The great Werner Herzog teams up with volcanologist Clive Oppenheimer for this globe-trotting tour of some of the world’s most dangerous volcanoes.
On this quest, Herzog is joined by Clive Oppenheimer, a volcanologist from Cambridge University. They first met 10 years ago, when Herzog was in Antarctica to film Encounters at the End of the World and Oppenheimer was there to study Mt. Erebus. They each recognized a kindred spirit - in 1976 Herzog made La Soufrière on the island of Guadaloupe, where a volcano threatened to engulf the island.

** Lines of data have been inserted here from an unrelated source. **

Calculated properties

| compound | space group | system | theory | remark | energy difference ΔE with respect to the R-3m phase [meV atom⁻¹] |
|---|---|---|---|---|---|
| HfZrO4 (HZO) | I41/a | - | DFT (PBE) | doubtful: it includes the strain energy of another functional's geometry | -33.28 |
| Li (lithium) | Fm-3m | - | r2SCAN meta-GGA | doubtful: it includes the strain energy of another functional's geometry | 3.84 |
| Mg3ZnO4 | Pm-3m | - | DFT (PBEsol) | - | -6.56 |
| MgO2 (magnesium peroxide) | I41/amd | - | LAK | doubtful: it includes the strain energy of another functional's geometry | 947.4 |
| 4H-silicon carbide | - | - | rev-vdW-DF2 | - | -639.3 |
| NaBiS2 (sodium bismuth sulfide) | P4/mmm | - | DFT (PBE) | - | 94.64 |
| HfSnO4 | Cmmm | - | r2SCAN meta-GGA | doubtful: it includes the strain energy of another functional's geometry | -163.1 |
| SiSn | Fm-3m | - | SevenNet-l3i5 (machine-learned potential) | - | 167.6 |
| delafossite AuAlO2 | R-3m | starting from the C2/m structure | AM05 | doubtful: it includes the strain energy of another functional's geometry | -0.01 |
| wurtzite SiGe | - | - | WC | - | 17.35 |
| beta-lithium gallate | - | - | DFT-LDA | - | -13.45 |
| GeSb2Te4 (GST124) | I-4m2 | - | MACE-MPA-0 (machine-learned potential) | doubtful: it includes the strain energy of another functional's geometry | -22.82 |
| In2PAs | R3m | - | PBE+D2 | doubtful: it includes the strain energy of another functional's geometry | -69.52 |
| LiCoO2 (lithium cobalt oxide) | P63mc | - | revPBE | doubtful: it includes the strain energy of another functional's geometry | 17.35 |
| ScGaN2 | I41/amd | - | DFT (PBE) | doubtful: it includes the strain energy of another functional's geometry | 20.21 |
| PtTe | P63/mmc | - | DFT (PBEsol) | doubtful: it includes the strain energy of another functional's geometry | 119.5 |
| L12 Ni3Fe | - | - | r2SCAN meta-GGA | doubtful: it includes the strain energy of another functional's geometry | -118.2 |
| 4H-GeC | P63mc | started as P63mc (form 1) | SevenNet-0 (machine-learned potential) | - | -162.6 |
| B3 magnesium oxide | - | - | DFT (PBEsol) | - | 89.97 |
| TiZrO4 | Cmmm | - | r2SCAN meta-GGA | doubtful: it includes the strain energy of another functional's geometry | -119.5 |
| NiFe | Pm-3m | - | WC | doubtful: it includes the strain energy of another functional's geometry | 63.41 |
| Pb2SSe | P4/mmm | - | r2SCAN meta-GGA | doubtful: it includes the strain energy of another functional's geometry | 11.57 |
| NaCoO2 (sodium cobalt oxide) | Pmmn | - | optB86b-vdW+U | doubtful: it includes the strain energy of another functional's geometry | 199.5 |
| Ag | Fm-3m | - | DFT (PBEsol) | doubtful | -0.06 |
| diamond (carbon) | - | - | non-SCC DFTB+LJ (tight binding) | doubtful: it includes the strain energy of another functional's geometry | 219.0 |
| FeCl2 (ferrous chloride) | Fm-3m | - | PET-OMat-S (machine-learned potential) | not the ground state; doubtful: it includes the strain energy of another functional's geometry | 365.5 |
| MgCl2 (magnesium chloride) | Pmma | - | DFT-LDA | doubtful: it includes the strain energy of another functional's geometry | 149.5 |
| TiS (titanium monosulfide) | F-43m | - | DFT (PBEsol) | doubtful: it includes the strain energy of another functional's geometry | 494.9 |
| SnGe | P63/mmc | - | DFT-LDA | doubtful: it includes the strain energy of another functional's geometry | 47.50 |
| CdCl2 (cadmium chloride) | P-3m1 | - | DFT-LDA | - | -9.92 |
| Cs2O (cesium oxide) | Pnma | - | DFT (PBEsol) | - | 66.57 |
| In2Te3 (indium(III) telluride) | C2/m | - | PBE+D3(BJ) | - | 48.06 |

According to HSE06+D3, C18H12N4 in P-1 (+1.5% biaxial strain in the (001) plane) has a theoretical smallest direct gap of 2.404 eV.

Calculations on Tl₆WO₁₂ (space group R-3) ([11-20]–[0001] shear strain: +6.75%) with r²SCAN yield a calculated min. direct gap of 0.559 eV.

Calculations on HfTi3Bi2P2 (space group P3m1) with r²SCAN+rVV10 yield a V/N of 19.3 Å³ per atom.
First-principles data

Formula & Space group & Method & Bulk modulus B [GPa] \\
\hline
orthorhombic RbCuO$_{2}$ & Cmcm & r²SCAN+U+rVV10 & 40 \\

Q: What does r²SCAN+D3(BJ) give for MgHg$_3$S$_2$Se$_2$ in Fmm2?
A: The direction-averaged hole mass m$_h$ (harmonic mean) is 0.190 m0.

Q: What does r²SCAN+D3(BJ) give for Cu$_2$ZrSe$_3$ in C2/m?
A: The direction-averaged hole mass m$_h$ (harmonic mean) is 0.477 m0.

Q: What does HSE06 give for Mg$_2$Zn$_3$O$_5$ in Imm2?
A: The direction-averaged hole mass m$_h$ (harmonic mean) is 1.197 m0, the isotropic shear modulus μ (Hill approximation) is 47.66 GPa, the polycrystalline Young's modulus (Hill) is 128.1 GPa, the Poisson's ratio (Hill) is 0.344, the polycrystalline longitudinal sound velocity is 6.644 km/s and the polycrystalline shear wave velocity is 3.242 km/s.

Task: estimate the AK13 result for Ba3MoO6 in C2/m.
Answer: direction-averaged hole mass m$_h$ (harmonic mean) 2.205 m0

Q: What does r2SCAN give for Cu$_2$MgSiSeTe$_3$ in Cm?
A: The direction-averaged hole mass m$_h$ (harmonic mean) is 0.329 m0.

Task: estimate the r²SCAN+D3(BJ) result for Al4S4IClBr2 in P1 (remark: doubtful).
Answer: direction-averaged hole mass m$_h$ (harmonic mean) 1.264 m0

Task: estimate the r2SCAN result for Mg$_2$Si$_2$As$_3$P in C2.
Answer: direction-averaged hole mass m$_h$ (harmonic mean) 0.292 m0, isotropic shear modulus μ (Hill approximation) 33.93 GPa, polycrystalline Young's modulus (Hill) 87.55 GPa, highest phonon frequency at q = 0 for the cell used in the calculation 452.7 cm⁻¹, ΔE$_{mix}$ vs. I$\bar{4}$2d MgSiP$_2$ and I$\bar{4}$2d MgSiAs$_2$ 2.508 meV atom⁻¹ and Poisson's ratio (Hill) 0.290

Q: What does r²SCAN+D3(BJ) give for RbScGeBr$_6$ in P312 (remark: doubtful)?
A: The direction-averaged hole mass m$_h$ (harmonic mean) is 5.567 m0.

Q: What does LDA give for Ag2Al2SSe3 in C2 (remark: doubtful)?
A: The direction-averaged hole mass m$_h$ (harmonic mean) is 0.399 m0.

Q: What does r2SCAN give for HfSnGe$_2$O$_8$ in Cmm2?
A: The direction-averaged hole mass m$_h$ (harmonic mean) is 1.709 m0.

Task: estimate the r²SCAN+D3(BJ)-ATM result for MgB$_2$SiN$_4$ in I$\bar{4}$2m (remark: doubtful).
Answer: direction-averaged hole mass m$_h$ (harmonic mean) 1.726 m0

Q: What does r2SCAN give for Cs$_3$Bi$_3$Te$_2$SSe$_3$ in Cm (remark: doubtful)?
A: The direction-averaged hole mass m$_h$ (harmonic mean) is 0.902 m0.

Q: What does r2SCAN give for K$_2$SbO$_3$F in I4mm?
A: The direction-averaged hole mass m$_h$ (harmonic mean) is 1.327 m0.

Task: estimate the r2SCAN result for silver(I) cyanide (AgCN) in P6mm.
Answer: direction-averaged hole mass m$_h$ (harmonic mean) 1.264 m0

Q: What does r2SCAN give for CsZnAs in C2/m (remark: doubtful)?
A: The direction-averaged hole mass m$_h$ (harmonic mean) is 0.327 m0.

Task: estimate the r²SCAN+rVV10 result for CdSn2Br6 in C2/m.
Answer: direction-averaged hole mass m$_h$ (harmonic mean) 0.815 m0, isotropic shear modulus μ (Hill approximation) 10.51 GPa, polycrystalline Young's modulus (Hill) 26.75 GPa, highest phonon frequency at q = 0 for the cell used in the calculation 166.2 cm⁻¹ and Poisson's ratio (Hill) 0.272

Computed values

HSEsol gives tetragonal PtS (at 12 GPa) a calculated bandgap energy of 1.44 eV. As measured, PtS (P42/mmc) at ambient pressure has an optical gap of 0.8 eV (298 K).
HSE06@PBE predicts that AlGaO₃ (R3m) (+1.5% biaxial strain in the (0001) plane) has a calculated bandgap energy of 4.02 eV. Experiment gives AlGaO3 (alloy, R-3c) a band gap of 6.45 eV (film, XPS energy-loss onset).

Computed values

Calculations on PbGe₃STeSe₂ in Pm with PET-OMat-S (machine-learned potential) (remark: doubtful: it includes the strain energy of another functional's geometry) yield a mixing energy relative to PbGe₃SSe₃ and PbGe₃STe₃ in the Pm structure of -3.199 meV atom⁻¹.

DFT results

crystal & system & method & remark & result \\
\hline
atomic P adlayer on Co/Si-terminated CoSi$_{2}$(110) & 1.21 nm² cell & RPBE//rev-vdW-DF2 & not checked against measurements; at best metastable in rev-vdW-DF2; lies above a mixture of thinner and denser layers in rev-vdW-DF2 & mean formation energy per adsorbate (15.7 per nm², against PH3(g) and H2(g)) -0.07 eV \\
ethylcyclopentadienyl (EtCp) adlayer on Ru(10$\bar{1}$1) & 0.93 nm² cell & rev-vdW-DF2 & not checked against measurements & mean formation energy per adsorbate (1.1 per nm², against CH4(g) and H2(g)) 4.22 eV; mean formation energy per adsorbate (2.2 per nm², against CH4(g) and H2(g)) 4.57 eV; mean formation energy per adsorbate (3.2 per nm², against CH4(g) and H2(g)) 4.98 eV \\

Calculated properties

Within GLLB-SC, an ultrathin sheet of AsSbSeTe<sub>2</sub> is found to have a computed band gap of 1.20 eV. Within LDA, Mo<sub>4</sub>FeCoB<sub>4</sub> (space group P4/m) (biaxial ε<sub>∥</sub> = -2%, (110) plane) is found to have a magnetic moment of 0.19 μB per atom.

First-principles data

crystal & symmetry & case & functional & remark & highest optical phonon frequency at Γ [cm^-1] & observed \\
\hline
1T-SnSe2 & - & P = 4 GPa & LDA & without LO-TO splitting & 242 & - \\
Si2GeSn & Pmm2 & shear strain of +3% between the [100] and [001] directions & PBEsol & without LO-TO splitting & 448 & - \\
SiGe & Cm & (010) biaxial strain, ε = +1.6% & Tersoff (force field) & without LO-TO splitting & 499 & Si0.5Ge0.5 (diamond-type random alloy, Fd-3m): highest zone-centre phonon 490 cm⁻¹ (film, 300 K, Raman scattering) \\
SrTiO3 & P4mm & - & AM05 & without LO-TO splitting & 544 & SrTiO3 (cubic perovskite, Pm-3m): highest zone-centre phonon 544 cm⁻¹ (single crystal, 300 K, infrared ellipsometry) \\
rock-salt ScAs & Fm-3m & - & PBEsol & without LO-TO splitting & 249 & - \\
orthorhombic CaBr2 & - & (100) biaxial strain, ε = -1.2% & vdW-DF-cx & without LO-TO splitting & 223 & - \\
α-quartz SiO2 & - & - & PBEsol & without LO-TO splitting & 1140 & highest zone-centre phonon 1157 cm⁻¹ (1.5 K, infrared reflectivity fit) \\
CsHgAs3O6 & R3 & - & PBEsol & without LO-TO splitting & 799 & - \\
Mg2AsCl & P3m1 & +2.4% biaxial strain parallel to (0001), zero out-of-plane strain & PBEsol & without LO-TO splitting & 320 & - \\
NaKTaNbO6 & R3 & - & SevenNet-l3i5 (machine-learned potential) & doubtful; without LO-TO splitting & 898 & - \\
Al3BiAsSb & P3m1 & - & LDA & without LO-TO splitting & 356 & - \\
CdZn3S3Se & Pm & - & Stillinger-Weber (force field) & without LO-TO splitting & 452 & - \\
B1 PbS & - & - & revTPSS & without LO-TO splitting & 77 & highest zone-centre phonon 65 cm⁻¹ (at 300 K) \\
monoclinic InSe & C2/m & +2.25% uniaxial strain along [010], other dimensions held & PBE+D3 & without LO-TO splitting & 209 & unstrained InSe (γ (3R), R3m): highest zone-centre phonon 225 cm⁻¹ (single crystal, A1 nonpolar mode, Raman scattering) \\
TiAl & P4/nmm & -1% axial strain in the [100] direction & MEAM (force field) & without LO-TO splitting & 359 & - \\
Yb2Ti2O7 & Fd-3m & +1.5% biaxial strain in the (001) plane & PBEsol & without LO-TO splitting & 780 & - \\
tetragonal BaTiO3 & P4mm & at 4 GPa & PBEsol & without LO-TO splitting & 505 & BaTiO3 (P4mm) at ambient pressure: highest zone-centre phonon 515 cm⁻¹ (single crystal, Raman) \\
MnVAs2 & P-3m1 & - & PET-OMat-S (machine-learned potential) & without LO-TO splitting & 268 & - \\
Sc2TiAlO6 & P4/mmm & - & SevenNet-l3i5 (machine-learned potential) & without LO-TO splitting & 833 & - \\
B2 RuAl & Pm-3m & -2.4% axial strain in the [110] direction & PET-MAD-S 1.6 (machine-learned potential) & without LO-TO splitting & 346 & - \\
Sr2CP2Cl2 & C2/m & (001) biaxial strain, ε = -2% & PET-OMat-S+D3(BJ) (machine-learned potential) & without LO-TO splitting & 1311 & - \\
MnNi2 & P-3m1 & - & MEAM (force field) & without LO-TO splitting & 256 & - \\
ScGe2TaO6 & Fm-3m & - & SevenNet-l3i5 (machine-learned potential) & without LO-TO splitting & 894 & - \\
hcp Cu & P63/mmc & - & PET-OMat-S (machine-learned potential) & without LO-TO splitting & 245 & - \\
SrBiCuS3 & Cmcm & - & BLYP & without LO-TO splitting & 247 & - \\
RuNiGe2 & Pmc21 & - & PET-OMat-S (machine-learned potential) & without LO-TO splitting & 273 & - \\
ScInN2 & P4/nmm & - & PBE & without LO-TO splitting & 571 & - \\
Al3NiN & Pm-3m & - & PBEsol & without LO-TO splitting & 648 & - \\
AgCuAl2 & P-6m2 & (0001) biaxial strain, ε = -0.5% & PBEsol & without LO-TO splitting & 293 & - \\
Be2Zn2S3Se & P3m1 & - & PBE & without LO-TO splitting & 590 & - \\
InAlSb2 & P-4m2 & +2.4% axial strain in the [001] direction & PBE & without LO-TO splitting & 301 & - \\
NbMoCo6 & P-6m2 & - & PET-OMat-S (machine-learned potential) & without LO-TO splitting & 283 & - \\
Computed values

N2VZr2(100) slab [C2/m, no. 12], 9.0 Å slab
functional: DFT (PBEsol)
density of electronic states g(E) within roughly 0.2 eV on either side of the Fermi level: 0.691 states/eV per atom
spin polarization around the Fermi energy: 23.44 %

PtRh(10-11) slab [R-3m, no. 166], 7.0 Å slab
functional: PET-MAD-S 1.6 (machine-learned potential)
surface energy: 2.17 J m-2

Herzog and Oppenheimer travel to multiple locations for a meditation on volcanoes and their meaning. In Indonesia, they cross into a restricted zone to come dangerously close to an active volcano. In Ethiopia, they join paleontologists during a rare find of fossilized human bones. In North Korea, they gain entry to the restricted country on a science mission to observe Mt. Paektu. In Iceland, they study the landscape that emitted the 2010 ash cloud that paralyzed air traffic for weeks.
On the journey, Herzog pays tribute to the late French researchers Katia and Maurice Krafft, who were known for filming more closely to lava than anyone else. Their stunning footage of magma rivers evokes the hellish landscape of the man-made Kuwaiti oil fires in Herzog's 1992 film Lessons of Darkness.
Into the Inferno artfully blends reportage, history, and philosophy into a riveting cinematic experience. Looking into a volcanic funnel, Herzog observes "a fire that wants to burst forth and it could not care less about what we are doing up here."